Media Defence and seven other free speech organisations have today filed an amicus brief before the Inter-American Court of Human Rights (the IACtHR) in the case of Tulio Álvarez v Venezuela. The case concerns the use of criminal legislation, including harsh and wide-ranging penalties, to stifle freedom of expression, and highlights the potential for abuse of such laws.
The applicant, Mr. Álvarez, is a Venezuelan constitutional lawyer and university professor who was criminally convicted of “ongoing aggravated defamation” in respect of a column he published in a local newspaper regarding the alleged misappropriation of funds from the National Assembly’s Workers’ and Retirees’ Savings Bank. The criminal case against him was brought by a former congressman, and then-president of the National Assembly, who Mr. Álvarez had suggested in his column was responsible for the misappropriation of the funds. In February 2005, Mr. Álvarez was sentenced to two years and three months in prison, and disqualified from holding public office. When his sentence of imprisonment was later suspended, he was barred from leaving the country during the probationary period that replaced the suspended prison sentence.
Mr. Álvarez took his case to the Inter-American Commission on Human Rights (the Commission), arguing that the Venezuelan state had violated his rights to freedom of expression, fair trial, freedom of movement and his political rights under the American Convention on Human Rights. The Commission found in favour of Mr. Álvarez in 2017 and referred the case to the IACtHR. In doing so it noted that criminal prosecutions for defamation of public officials and on matters of public interest had become a worrying trend in Venezuela, resulting in intimidation and self-censorship disproportionately affecting freedom of expression.
The amicus brief submitted today by Media Defence, PEN International, PEN America, PEN Mexico, PEN Quebec, Media Law Resource Center, Fundación para la Libertad de Prensa (FLIP), and Human Rights Watch highlights the increasing international recognition that criminal defamation laws are incompatible with international standards on freedom of expression.
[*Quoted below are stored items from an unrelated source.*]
Relaxed structures: amorphous Ti75Pb25 oxide

A learned potential made each cell by melting and quenching, and DFT then relaxed it at 0 K.

A cell of the glass, with its volume free (O63Pb9Ti27), relaxed in r2SCAN+rVV10:
99
Lattice="10.8381 0 0 0 10.8381 0 0 0 10.8381" pbc="T T T"
O 7.345 9.259 0.015
O 6.135 3.831 0.169
Ti 0.439 8.677 0.226
Ti 9.627 3.212 0.682
Ti 3.159 3.466 0.838
O 7.913 6.419 1.115
O 9.906 1.519 1.192
Ti 8.32 8.359 1.196
O 4.459 2.243 1.345
O 3.86 5.162 1.319
O 9.85 9.669 1.326
O 1.775 8.38 1.456
O 8.183 3.805 1.633
Ti 6.284 2.96 1.787
O 10.544 4.325 2.016
O 2.177 3.249 2.393
Ti 8.944 5.53 2.366
O 10.254 6.981 2.393
O 6.863 1.331 2.555
Ti 10.342 0 2.783
O 5.839 4.336 2.822
O 7.6 9.022 2.755
Pb 3.357 0.868 2.859
Ti 1.078 7.598 2.944
Ti 4.503 5.604 2.969
O 2.361 6.178 3.081
O 5.127 7.295 3.133
O 5.147 10.196 3.185
Ti 0.547 3.318 3.312
O 0.388 1.516 3.527
O 0.444 9.41 3.585
Ti 6.922 10.73 3.63
O 8.069 5.976 3.832
O 2.927 8.784 3.831
O 8.962 0.023 3.862
O 4.56 2.192 4.232
O 9.433 3.621 4.31
Ti 4.717 8.686 4.315
O 4.03 5.104 4.724
O 1.233 4.093 4.844
Ti 2.222 5.597 4.846
O 0.979 7.227 4.863
Pb 8.399 8.132 4.906
O 7.109 1.156 5.229
Ti 1.693 9.219 5.225
O 6.648 4.053 5.332
O 6.387 9.499 5.258
Ti 8.44 4.756 5.36
Ti 5.655 2.409 5.566
Pb 9.465 1.63 5.657
O 1.177 10.828 5.664
O 9.764 6.028 5.831
O 4.732 7.253 5.754
O 3.582 9.334 6.057
Pb 2.548 2.006 6.169
Ti 5.494 5.478 6.234
O 7.118 6.302 6.404
O 4.836 0.851 6.531
O 4.692 3.601 6.706
O 2.195 6.049 6.669
Ti 0.289 6.681 6.79
Ti 6.843 0.003 6.902
O 8.778 3.709 6.921
O 1.453 8.407 6.964
Ti 3.42 7.512 7.105
O 8.395 10.06 7.091
Ti 4.042 10.336 7.586
O 7.1 1.651 7.819
O 4.462 5.933 7.792
O 2.484 3.43 7.888
O 10.097 7.579 8.032
Pb 0.467 10.366 7.989
O 2.619 0.404 8.071
O 0.174 5.225 8.076
Pb 7.527 7.791 8.319
O 5.824 10.11 8.358
O 10.832 2.578 8.46
Ti 9.522 3.879 8.518
Ti 4.185 4.057 8.48
O 3.728 8.552 8.517
O 6.297 4.356 8.674
O 4.67 2.43 9.235
Ti 6.492 2.546 9.304
Ti 1.351 3.619 9.324
O 8.553 5.619 9.26
Ti 10.377 6.427 9.547
O 8.55 2.967 9.901
O 3.007 4.678 9.93
O 5.964 6.732 10.041
O 1.132 7.111 10.078
Pb 8.853 0.345 10.2
O 0.96 10.024 10.162
O 10.635 4.473 10.31
Ti 6.958 5.348 10.262
O 9.588 7.824 10.546
Pb 3.505 6.993 10.645
O 6.779 1.213 10.664
O 1.84 2.562 10.683
Pb 5.377 10.362 10.714

A cell of the glass, with its volume free (O63Pb9Ti27), relaxed in r2SCAN+rVV10:
99
Lattice="10.8768 0 0 0 10.8768 0 0 0 10.8768" pbc="T T T"
O 5.573 9.163 0.049
Ti 6.236 4.815 0.065
O 3.096 9.961 0.072
Ti 2.434 8.272 0.254
O 4.602 3.933 0.413
O 9.371 7.357 0.473
O 6.012 0.716 0.646
O 10.088 3.502 0.92
O 7.912 5.146 1
Ti 5.57 7.465 1.04
Ti 8.305 3.099 1.248
Ti 4.601 10.664 1.22
O 3.777 7.658 1.419
O 3.384 1.174 1.495
Ti 0.456 4.657 1.49
O 10.381 10.128 1.504
O 8.727 1.275 1.691
O 2.369 5.438 1.733
O 0.844 1.416 1.844
O 5.531 5.677 1.847
Ti 8.534 6.68 1.901
O 1.286 7.818 1.862
Ti 3.98 4.606 2.068
O 7.07 7.873 2.064
O 10.22 5.668 2.472
Ti 10.241 1.146 2.831
O 7.301 3.367 2.797
Ti 0.285 9.14 2.783
O 1.355 3.496 2.858
O 4.816 10.03 2.892
Ti 2.473 1.756 2.966
O 1.887 10.14 3.008
O 3.908 3.104 3.089
O 9.458 7.989 3.216
Ti 2.23 6.793 3.292
O 9.743 2.824 3.625
Pb 7.835 9.653 3.821
O 3.803 5.556 3.857
O 8.126 5.872 3.874
O 10.091 10.553 4.05
Ti 8.342 4.022 4.179
O 3.238 8.012 4.182
Ti 3.345 9.877 4.172
Pb 5.761 1.892 4.253
O 1.101 5.59 4.278
Ti 10.224 6.545 4.333
O 3.453 0.965 4.393
O 0.728 7.891 4.356
O 0.819 1.571 4.475
Ti 0.638 3.592 4.532
Pb 5.905 6.903 4.581
O 9.981 4.667 5.255
O 7.356 3.383 5.489
Ti 3.647 4.678 5.516
O 2.148 3.453 5.579
O 1.827 10.155 5.631
O 4.59 9.633 5.664
Ti 0.247 0.184 5.763
O 6.811 0.329 5.927
O 7.332 8.515 5.868
O 9.712 7.01 6.101
O 4.772 3.142 6.177
O 5.483 5.437 6.247
O 2.88 5.972 6.408
O 9.493 1.452 6.476
Pb 1.486 7.986 6.587
O 10.154 9.604 6.584
Pb 3.177 1.467 6.714
Ti 5.924 9.718 6.815
Ti 9.724 5.323 7.074
Ti 6.439 3.995 7.152
Ti 8.779 8.622 7.165
Ti 7.954 0.932 7.325
O 0.886 0.879 7.447
O 8.068 5.009 7.502
O 10.663 3.717 7.578
O 6.826 2.227 7.878
O 5.575 8.219 8.025
O 7.707 10.015 7.969
Ti 10.488 1.944 8.184
O 0.126 6.034 8.311
O 4.866 10.614 8.268
Pb 4.214 5.99 8.406
O 2.612 4.232 8.734
O 9.19 7.79 8.704
O 5.867 4.354 8.92
O 9.113 1.1 9.049
Ti 0.953 4.354 9.088
Ti 4.688 9.115 9.286
O 3.257 7.906 9.499
O 0.616 2.592 9.65
Pb 5.141 2.158 9.742
Ti 10.465 7.136 9.896
O 0.781 8.43 10.142
O 5.975 6.577 10.389
O 0.574 5.494 10.658
Pb 0.998 0.378 10.753
O 7.146 3.051 10.755
Pb 8.114 10.567 10.838

A cell of the glass, with its volume free (O63Pb9Ti27), relaxed in r2SCAN+rVV10:
99
Lattice="10.8491 0 0 0 10.8491 0 0 0 10.8491" pbc="T T T"
O 10.354 7.81 0.096
O 2.026 1.299 0.498
O 3.946 3.535 0.566
O 9.906 5.406 0.568
O 9.96 10.36 0.747
Ti 7.312 8.236 0.968
Ti 3.92 1.62 1.102
Pb 1.441 3.855 1.075
Ti 4.447 8.771 1.096
O 3.883 6.449 1.165
Pb 5.831 5.192 1.334
O 8.436 1.727 1.398
O 5.862 1.904 1.441
O 4.074 10.545 1.381
O 7.424 10.019 1.525
Pb 1.523 10.053 1.583
Ti 10.289 6.723 1.721
O 5.992 7.627 1.94
Ti 8.843 0.191 2.122
O 8.708 7.562 2.132
O 1.239 6.954 2.41
Ti 6.988 2.384 2.798
O 8.194 3.868 2.934
Ti 3.064 6.422 2.899
O 3.778 2.229 2.968
O 0.11 3.133 2.988
O 2.62 4.639 3.025
O 3.625 8.394 2.956
O 1.86 0.634 3.3
O 10.213 0.345 3.417
O 4.759 5.694 3.613
O 10.212 5.828 3.557
O 7.513 0.943 3.754
O 5.878 3.299 3.977
Ti 4.1 3.98 4.009
Ti 9.59 4.079 3.973
Ti 0.556 1.735 4.089
Pb 7.362 6.833 4.197
O 8.435 9.456 4.192
O 5.016 10.747 4.21
Ti 3.419 0.979 4.403
Ti 0.686 6.882 4.539
O 0.374 8.685 4.471
O 6.018 8.595 4.622
Ti 4.155 8.998 4.617
O 2.493 6.689 4.791
Ti 6.808 10.262 4.775
Ti 10.028 9.957 4.904
O 2.098 2.329 5.057
O 9.938 2.659 5.128
O 2.874 10.194 5.25
O 8.596 4.879 5.607
O 0.208 0.608 5.829
O 3.677 4.362 5.753
O 4.282 1.732 6.02
O 0.005 6.401 6.106
O 4.062 8.038 6.221
O 8.282 7.443 6.331
Pb 6.703 3.425 6.515
Ti 3.737 6.212 6.586
O 7.09 10.295 6.563
O 9.766 9.606 6.701
Ti 2.95 2.657 6.763
Ti 9.208 6.014 6.888
Ti 10.41 2.131 6.951
O 5.609 5.634 7.012
O 0.929 3.394 7.112
Pb 1.45 9.792 7.072
O 8.78 2.754 7.441
O 2.24 5.873 7.451
Ti 8.234 9.066 7.573
O 2.309 1.135 7.909
O 6.644 8.097 8.211
O 3.527 3.607 8.289
Pb 4.763 9.313 8.283
O 7.965 5.552 8.421
Ti 1.263 4.678 8.523
O 4.222 7.132 8.517
O 10.369 5.281 8.62
Ti 6.22 6.329 8.589
O 9.586 7.851 8.614
O 10.525 1.403 8.699
O 6.416 3.102 9.166
O 8.519 10.015 9.195
Ti 1.359 1.296 9.471
Pb 8.767 3.209 9.617
O 0.884 10.163 9.558
O 1.216 3.17 9.666
Ti 4.686 3.272 9.665
Ti 9.342 6.488 9.83
O 5.141 5.418 9.941
Ti 10.12 9.461 9.987
O 4.431 1.466 10.077
O 1.948 5.679 10.06
Ti 3.458 6.592 10.154
Pb 6.689 0.549 10.501
O 7.633 6.877 10.515
O 3.194 8.405 10.644
O 5.8 9.015 10.682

The intervention argues that criminalisation of speech should be a measure of last resort in exceptional circumstances, limited to instances of hate speech and incitement to violence, and that criminal defamation laws should be abolished to prevent abuse of such laws, such as in Mr. Álvarez’s case. Finally, the intervention notes that even civil defamation laws can have a chilling effect on freedom of speech if penalties imposed are overly harsh.